In this project, I predict the number of rushing yards by individual players in the National Football League (NFL). The goal is to develop a model capable of predicting player performance based on various factors such as the number of attempts, average yards per game, and other statistics. This could aid coaches, players, and analysts in better understanding the key performance factors in the game and in making decisions regarding player selection.
The data used in this project was obtained from the website Football DB for educational purposes only, as part of a school project. It includes various statistics of NFL players for the 2022 season, including:
- Player Name
- Team: The team for which the player plays.
- Gms (Games): Number of games played.
- Att (Attempts): Number of rushing attempts.
- Yds (Yards): Total number of rushing yards (target variable for prediction).
- Avg (Average): Average yards per attempt.
- YPG (Yards Per Game): Average yards per game.
- Lg (Longest Run): Longest rush of the season.
- TD (Touchdowns): Number of touchdowns scored.
- FD (First Downs): Number of first downs achieved.
Despite achieving a high R² (0.96), indicating a good fit of the model, the high MSE and MAE suggest potential for improvement in prediction accuracy.

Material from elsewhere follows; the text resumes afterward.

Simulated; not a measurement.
{"material": "amorphous Si₆₂B₂₆Li₁₂ oxide", "nominal_atomic_percent": {"B": 9.67, "Li": 4.46, "O": 62.83, "Si": 23.05}, "how_its_cells_were_made": "The learned potential PET-MAD-S 1.6 cooled 6 melts of about 100 atoms (starting temperature 4300 to 4500 K) at 120 K/ps, with its pressure corrected to DFT's, to 45% of their starting temperature, and then to 300 K in a few ps. VASP, in r²SCAN+rVV10 without spin, then relaxed each glass's atoms and volume at 0 K. Springs kept the hot anions from pairing. So fast a quench leaves more disorder than a real glass has, and the composition may really crystallise or unmix.", "cell": "Number 4 of 6. One cell's values scatter about the glass's.", "atoms_in_the_cell": {"B": 9, "Li": 5, "O": 62, "Si": 23}, "structure": {"method": "A learned potential's quench, last relaxed in r²SCAN+rVV10 by our DFT code.", "cubic_cell_side_angstrom": 10.798, "positions_angstrom": {"B": [[3.46, 9.5, 9.69], [3.2, 0.66, 3.33], [3.68, 8.82, 5.95], [5.86, 3.48, 9.53], [9.91, 1.66, 2.48], [9.04, 9.99, 5.15], [0.06, 0.24, 0.66], [2.33, 1.12, 0.94], [7.84, 1.06, 3.92]], "Li": [[6.56, 10.45, 6.52], [8.0, 10.75, 0.86], [6.57, 9.65, 9.29], [5.13, 4.08, 0.97], [0.81, 10.03, 8.86]], "O": [[7.64, 5.93, 1.38], [8.89, 2.59, 8.85], [8.69, 8.45, 0.93], [2.39, 9.31, 9.01], [4.01, 10.11, 6.31], [8.24, 5.83, 9.7], [4.31, 2.87, 4.42], [7.56, 1.35, 7.36], [9.01, 6.44, 7.33], [10.76, 2.26, 6.3], [8.69, 5.99, 4.82], [5.06, 6.67, 8.76], [9.27, 4.04, 0.6], [6.37, 8.79, 7.66], [10.7, 4.88, 6.15], [5.69, 2.66, 2.33], [0.36, 7.48, 0.89], [4.61, 4.18, 9.76], [10.7, 9.89, 10.73], [10.79, 2.66, 2.17], [1.07, 3.94, 0.02], [9.9, 0.55, 1.59], [6.52, 3.8, 8.3], [10.03, 0.32, 7.97], [4.54, 0.42, 3.17], [9.09, 1.7, 3.54], [2.35, 0.8, 2.26], [8.31, 3.94, 6.51], [6.12, 6.5, 6.25], [10.27, 10.57, 5.4], [3.05, 8.6, 4.75], [4.47, 4.49, 6.39], [1.32, 3.65, 8.12], [1.14, 0.97, 0.28], [3.41, 1.57, 0.24], [5.6, 2.07, 9.57], [1.93, 6.96, 3.03], [10.77, 5.58, 9.12], [3.76, 8.83, 0.1], [2.09, 3.65, 5.6], [6.91, 2.04, 4.52], [2.6, 0.71, 4.55], [6.17, 4.63, 4.31], [4.1, 6.18, 4.41], [7.95, 10.74, 4.87], [1.57, 0.25, 6.89], [5.68, 0.42, 0.75], [4.26, 7.95, 2.51], [8.05, 0.03, 9.74], [3.66, 1.88, 6.72], [4.35, 6.26, 0.45], [0.23, 5.21, 2.19], [4.02, 7.8, 6.74], [9.8, 7.94, 9.39], [6.2, 8.12, 0.85], [8.94, 8.63, 5.26], [2.56, 5.66, 9.37], [7.22, 0.49, 2.68], [4.47, 10.49, 9.38], [6.72, 3.89, 10.74], [7.55, 7.76, 3.19], [10.17, 7.48, 3.29]], "Si": [[9.46, 6.45, 8.86], [5.86, 3.08, 3.94], [5.49, 7.51, 7.42], [4.15, 5.71, 9.69], [5.75, 0.98, 2.25], [3.62, 3.24, 5.83], [9.14, 5.29, 6.2], [10.75, 3.96, 1.22], [7.96, 4.87, 0.17], [10.09, 8.4, 0.11], [4.6, 7.8, 0.95], [4.75, 0.97, 10.31], [0.03, 0.69, 6.59], [0.49, 6.78, 2.36], [8.82, 7.45, 4.17], [7.51, 7.53, 1.59], [7.75, 2.99, 7.7], [1.27, 4.68, 9.37], [5.24, 5.5, 5.35], [3.32, 7.4, 3.7], [0.8, 3.62, 6.57], [8.63, 0.95, 8.62], [2.97, 0.53, 6.13]]}}, "density": {"method": "The volume that VASP's r²SCAN+rVV10 gave after the learned potential's quench.", "known_error": "It was 4% from the measured density (root mean square) in 45 oxide glasses and dense films.", "g_per_cm3": 2.33}, "thermal_conductivity": {"method": "Calculated by the harmonic theory of Allen and Feldman, in r²SCAN+rVV10 without spin, by our plane-wave PAW DFT code. That relaxed the cell's atoms again at its volume, to 0.003 eV/Å, and found its force constants by perturbation theory, at 500 eV and Γ. They were interpolated to 4×4×4 wavevectors, with the long-ranged forces of the Born charges. A mode's diffusivity sums its couplings to the others by the heat flux, and we gave that sum's delta function a Gaussian's standard deviation of 1.6 meV, which is four spacings of the lower half of the modes. The modes have Bose–Einstein statistics, and the structure is frozen at every temperature. Anharmonicity, the long free paths of sound waves, any electrons' heat and a film's interfaces are left out.", "known_error": "It usually reads low, and it failed its check on films. For about 55 bulk oxide glasses at room temperature, it gave a median 0.8 of the measured value, and 0.65 to 1.1 for eight in ten. About a quarter of those were measured as diffusivities, which we multiplied by our own heat capacities. For 19 oxide and nitride films the median was 0.8 too, but that range was 0.5 to 1.6, and it predicted the changes between one laboratory's films no better than assuming none. In–Zn and In–Ga–Zn oxides read 0.45 to 0.75, and no oxide of Hf or Zr could be checked. Other temperatures are nearly unchecked, and the cold values can be much lower still, as Si₃N₄'s was at 100 K.", "at_300_k_w_per_m_k": 0.918, "along_x_y_and_z_at_300_k_w_per_m_k": [0.995, 0.923, 0.834], "by_temperature_w_per_m_k": {"100 K": 0.455, "150 K": 0.632, "200 K": 0.757, "250 K": 0.848, "300 K": 0.918, "400 K": 1.01, "500 K": 1.08, "600 K": 1.12}}, "dielectric_response": {"method": "Perturbation theory in r²SCAN+rVV10 by our DFT code, on a shifted 2×2×2 mesh, with the ions' part from the harmonic modes at Γ. One soft mode can dominate that part in a cell.", "known_error": "These weren't themselves checked against measurements. In 356 oxide cells both constants were a median 2% above those of a method in VASP, whose static constant erred by about 25% against measured oxides. That one was 1.6 to 1.8 times too high for five of nine films with much La or Zr, and only 0.4 to 0.6 of the four highest measured constants, those of Nb₂O₅, SrTa₂O₆, LaLuO₃ and a bismuth borate.", "electronic_dielectric_constant": 2.29, "static_dielectric_constant": 4.88, "mean_born_charges_e": {"B": 2.31, "Li": 1.11, "O": -1.61, "Si": 3.19}}, "run_times": ["r²SCAN+rVV10 relaxation, perturbation theory with a field and Allen–Feldman sums in our DFT code (99 atoms): 335 s on 16 vCPUs (AMD EPYC)."]}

'Random Forest' and 'Extra Trees' emerged as the most accurate algorithms. SVR was the least performing algorithm.
Improvement with 'Random Forest', demonstrated by a high R² (0.983), indicates a strong correlation between the selected parameters and the model's performance.
This analysis confirms that for predicting sports statistics such as football yards, 'Random Forest' and 'Extra Trees' algorithms are more effective. Additionally, parameter optimization with Grid Search can significantly enhance prediction accuracy, which is crucial for developing reliable predictive models in sports analytics.